§ **Exercise**: In the records below, count every line containing "cubic". Reply with the number only.
++++++++++++++++++++
{"formula": "c-Si", "case": "F–C complex (F_i–C_i), charge 0, spin 1/2, about Cs symmetry, nucleus: Si with 4 Si at 2.30 to 2.37 Å, 3.4 Å from the atom with the most spin, mean of 2 alike", "xc": "DD-PBE0 on HSE06 geometries", "remark": "sensitive to the k-mesh", "net spin on the atom (in its Voronoi cell) [electrons]": 0.044}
| Crystal | Symmetry | Functional | Result | experiment |
|---|---|---|---|---|
| NaNiF3 | Pm-3m | r²SCAN linear response, mean field | mean-field Néel temperature T_N from linear-response theory 461 K | - |
| RbTlAu2I4 | P2/m | r²SCAN+rVV10 | volumetric mass density 6.44 g/cc; E_compound − E_competing phases 72 meV/atom; cohesive energy (E_coh) 2.66 eV/atom | - |
| monoclinic Fe4BaS5 | C2/m, no. 12 | DFT-r2SCAN | theoretical minimum direct band gap 0.61 eV | - |
| rhombohedral Fe3KO5 | R32, no. 155 | r²SCAN+U | formation energy -1.74 eV/atom | - |
| cubic TaLi3S4 | P-43m, no. 215 | DD-r²SCANH with spin-orbit coupling | DD-r2SCANH minimum direct gap minus fundamental gap 0.32 eV | - |
| tetragonal RhCs3H4 | I4/mmm, no. 139 | DFT-HSE06 | theoretical electronic band gap 1.79 eV | - |
| trigonal Fe5Na2O9 | P-3m1, no. 164 | DFT-r2SCAN | mean atomic volume 12.8 Å³ per atom | - |
| cubic VLi3O4 | P-43n, no. 218 | DFT-r2SCAN | mean atomic volume 10.2 Å³ per atom | VLi3O4 (Pmn21): volume = 10.65 Å³/atom (diffraction) |
| orthorhombic LaLiB2O5 | C2221, no. 20 | DFT-r2SCAN | formation energy -2.96 eV/atom | - |
| trigonal TiZrCl2 | P3m1, no. 156 | rev-vdW-DF2 | formation energy -1.30 eV/atom | - |
| monoclinic Sn6Au4Rh2Hf5 | Cm, no. 8 | DFT-r2SCAN | magnetic moment 0.00 μB/atom | - |
| rhombohedral CsAtF6 | R-3, no. 148 | r²SCAN+rVV10 | theoretical minimum direct band gap 5.24 eV | - |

{"formula": "CrSe2O6", "sg": "#14", "case": "transition: Curie", "xc": "r²SCAN linear response, mean field", "linear-response mean-field estimate of the Curie point [K]": 130}
{"formula": "RbMnFeS3", "sg": "C2221", "case": "transition: Curie", "xc": "r²SCAN linear response", "linear-response mean-field estimate of the Curie point [K]": 1980, "linear-response Curie–Weiss temperature ΘCW [K]": -2849, "spin-wave bandwidth (linear response) [meV]": 242}
{"formula": "Pt2MnGa", "sg": "I4/mmm", "case": "transition: Curie", "xc": "r²SCAN linear response, mean field", "linear-response mean-field estimate of the Curie point [K]": 495}
{"formula": "Fe2MnTa3", "sg": "#123", "case": "transition: Curie", "xc": "r²SCAN linear response, mean field", "linear-response mean-field estimate of the Curie point [K]": 525}
{"formula": "Co2H", "sg": "#164", "case": "transition: Curie", "xc": "r²SCAN linear response", "linear-response mean-field estimate of the Curie point [K]": 2424, "linear-response Curie–Weiss temperature ΘCW [K]": 2424, "spin-wave bandwidth (linear response) [meV]": 1176, "linear-response spin-wave stiffness constant [meV Å²]": 700}
{"formula": "FeCoRb2O4", "sg": "#7", "case": "transition: Curie", "xc": "r²SCAN linear response, mean field", "linear-response mean-field estimate of the Curie point [K]": 1423}
{"formula": "IrFe2Si", "sg": "#216", "case": "transition: Curie", "xc": "r²SCAN linear response", "linear-response mean-field estimate of the Curie point [K]": 1429, "linear-response Curie–Weiss temperature ΘCW [K]": 1324, "spin-wave bandwidth (linear response) [meV]": 579, "linear-response spin-wave stiffness constant [meV Å²]": 562}
{"formula": "Co7Al", "sg": "Im-3m", "case": "transition: Curie", "xc": "PBE linear response, mean field", "linear-response mean-field estimate of the Curie point [K]": 1631}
++++++++++++++++++++
§ **Response to this exercise**: 2